* Task objective
Check the records below line by line for the string "splitting". Give the number of lines that contain it and nothing else.

* Data shown
{"compound": "an isolated pair of neutral Sc and W atoms", "system": "lowest electronic state found, spin-unrestricted", "method": "scalar-relativistic r2SCAN", "net number of unpaired spins (0.7 Å apart)": 1, "net number of unpaired spins (0.8 Å apart)": 1, "net number of unpaired spins (0.9 Å apart)": 1, "net number of unpaired spins (1 Å apart)": 1, "net number of unpaired spins (1.1 Å apart)": 1, "net number of unpaired spins (1.2 Å apart)": 1}
{"compound": "IrAl", "space_group": "Pm-3m", "system": "free-standing 0.59 nm diameter [100] nanowire, 6 atoms per repeat, as Al3Ir3", "method": "DFT (r2SCAN)", "share of the bulk's bonds lost in the ideal cut (bonds of up to 3.11 Å) [%]": 43, "share of undercoordinated atoms in the ideal cut [%]": 100}
{"compound": "the gas-phase dissociation SbOF2 → SbOF + F", "method": "ωB97M-V//ωB97X-D3(BJ)", "remark": "not checked against measurements", "bond dissociation energy at 0 K [eV]": 3.07}
{"compound": "O vacancy near the interface of nitrided SiO2 on Si(001)", "system": "0.2 Å into the amorphous SiO2 from interface 1, total charge 0, reaction: Si-Si + H2 → Si-H + H-Si", "method": "DFT (r2SCAN)", "remark": "one path at one site in one model; an end point may not be fully relaxed; not checked against measurements", "energy of the initial state relative to the neutral site alone and H2 in the gas [eV]": 0.62, "energy of the transition state relative to the neutral site alone and H2 in the gas [eV]": 2.07, "energy of the final state relative to the neutral site alone and H2 in the gas [eV]": 0.28}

Calculated properties

PBEsol+U+D4 gives Zn3Se2Te (P3m1, trigonal) (remark: doubtful) a static dielectric constant of 10.5.

DFT-PBEsol gives GdRhH6 (R-3m, rhombohedral) (remark: without LO-TO splitting) a highest zone-center phonon of 1979 cm⁻¹.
zinc-blende cadmium monosulfide (F-43m) (+1.5% uniaxial strain along [111], other dimensions held) was studied in PBEsol, where its calculated energy gap equals 0.92 eV. Measurements on unstrained CdS (sphalerite, F-43m) find a band gap of 2.42 eV (298 K).
ordered TiSe1.5Te0.5 (P-6m2) was studied in rVV10, where its heat of formation equals -0.83 eV/atom.
Al3GaN2AsSb (Pmm2) was studied in PET-MAD-S 1.6 (machine-learned potential), where its mean atomic volume equals 17.7 A^3/atom.
Within HSE06, fcc metallic silver (+2% uniaxial strain along [110]) is found to have a DOS within ~0.2 eV of EF of 0.234 states/eV per atom and a ⟨vF⟩ of 16.19 10⁵ m/s.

LaFeAsO (P4/nmm) was studied in r2SCAN (remark: without LO-TO splitting), where its highest-frequency Γ mode without LO–TO splitting equals 436 cm^-1. In the lab, LaFeAsO (P4/nmm) shows a highest zone-centre phonon of 438 cm⁻¹ (powder, far-infrared reflectivity).
Within r2SCAN, rippite (KNbSi2O7) (remark: without LO-TO splitting) is found to have a highest-frequency Γ mode without LO–TO splitting of 1221 cm^-1.
Within r2SCAN+rVV10, CsYZnSe3 (Cmcm) (remark: without LO-TO splitting) is found to have a highest-frequency Γ mode without LO–TO splitting of 240 cm^-1.
Within r2SCAN, Ga2SnO4 (Ama2) (remark: without LO-TO splitting) is found to have a highest-frequency Γ mode without LO–TO splitting of 798 cm^-1.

Compound; Case; Functional; Remark; Gibbs energy of the product complex relative to the separated reactants (25 °C) [kJ/mol]
Si nitride Si-N bond cleavage by HF + H3O⁺ (Si(NH2)(OH)2-N(SiH3)2 cluster, water as solvent); 3 additional explicit water molecules, 1 M preassociated etchant, associative pathway; LC-ωPBE-D3(BJ)/SMD//B3LYP-D4; this method missed its lab check; -77.0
Calculated properties

Within HSE06, Zn5CdB2P2O14 (space group P1) (remark: doubtful: it includes the strain energy of another functional's geometry) is found to have an energy of mixing from Zn3BPO7 and Cd3BPO7 in the Cm structure of 0.942 meV/atom.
| crystal | symmetry | case | method | remark | result |
|---|---|---|---|---|---|
| lithium yttrium telluride (LiY3Te4) | I4/mmm | (1 0 0) surface | RPBE | on (100), next to Y | dissociative adsorption barrier of gas-phase NH3 (RPBE) 0.82 eV; RPBE energy barrier for NH3 dissociation from the molecularly adsorbed state 1.52 eV; NH3 dissociation TS energy (RPBE) 0.822 eV; RPBE energy of NH3 fragments coadsorbed on neighboring sites -0.63 eV |
| scandium germanide (Sc2Ge3) | Immm | (0 1 1) surface | RPBE | on (011), N next to Sc, H to Ge and Sc | dissociative adsorption barrier of gas-phase NH3 (RPBE) 0.50 eV; RPBE energy barrier for NH3 dissociation from the molecularly adsorbed state 1.16 eV; NH3 dissociation TS energy (RPBE) 0.499 eV; RPBE energy of NH3 fragments coadsorbed on neighboring sites -0.23 eV |
| Ca7Ge3O2(0 1 0) | Cmmm | - | RPBE | on (010), N next to Ca, H to Ca and Ge | dissociative adsorption barrier of gas-phase NH3 (RPBE) 0.46 eV; RPBE energy barrier for NH3 dissociation from the molecularly adsorbed state 1.05 eV; NH3 dissociation TS energy (RPBE) 0.455 eV |
| thiospinel CuZr2S4(1 0 0) | - | - | RPBE | on the second side of (100), N next to Zr, H to S | dissociative adsorption barrier of gas-phase NH3 (RPBE) 0.64 eV; RPBE energy barrier for NH3 dissociation from the molecularly adsorbed state 1.43 eV; NH3 dissociation TS energy (RPBE) 0.644 eV; RPBE energy of NH3 fragments coadsorbed on neighboring sites 0.36 eV |
| hafnium niobium carbide (HfNbC2) | R-3m | (10-14) surface | RPBE | on (10−14), N next to Hf, H to C and Hf | dissociative adsorption barrier of gas-phase NH3 (RPBE) 0.42 eV; RPBE energy barrier for NH3 dissociation from the molecularly adsorbed state 0.98 eV; NH3 dissociation TS energy (RPBE) 0.415 eV |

Simulation summary

Compound; System; Method; Remark; Result
SiH3 on a β-Si3N4(0001) substrate with NH2 and NH areal densities of 6.0 and 6.0 nm⁻², respectively; adsorbed without dissociation, 0.67/nm²; HSE06-D3//r2SCAN+rVV10; not checked against measurements; adsorption energy (negative if bound) -0.32 eV
AsH3 adsorbed on a bare RuAl(110) slab; adsorbed without dissociation, 1.00/nm²; vdW-DF2; "the same calculation in r2SCAN+rVV10 missed its lab check; at best metastable, as a reacted form is lower in r2SCAN+rVV10"; adsorption energy (negative if bound) -0.83 eV
GaMe3 adsorbed on Si(111), with one CH3 on each top Si atom; adsorbed without dissociation, 0.87/nm²; rev-vdW-DF2//r2SCAN+rVV10; not checked against measurements; adsorption energy (negative if bound) -0.38 eV
Al(N(CH3)2)Br2 adsorbed on Al/Sc-terminated Al3Sc(111); -; RPBE//rev-vdW-DF2; the same calculation in rev-vdW-DF2 missed its lab check; "adsorption energy E_ads (negative = bound) -0.80 eV; E_form (ref. Al(s), HBr(g), CH4(g), NH3(g), H2(g)) -0.78 eV"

* Exercise answer
5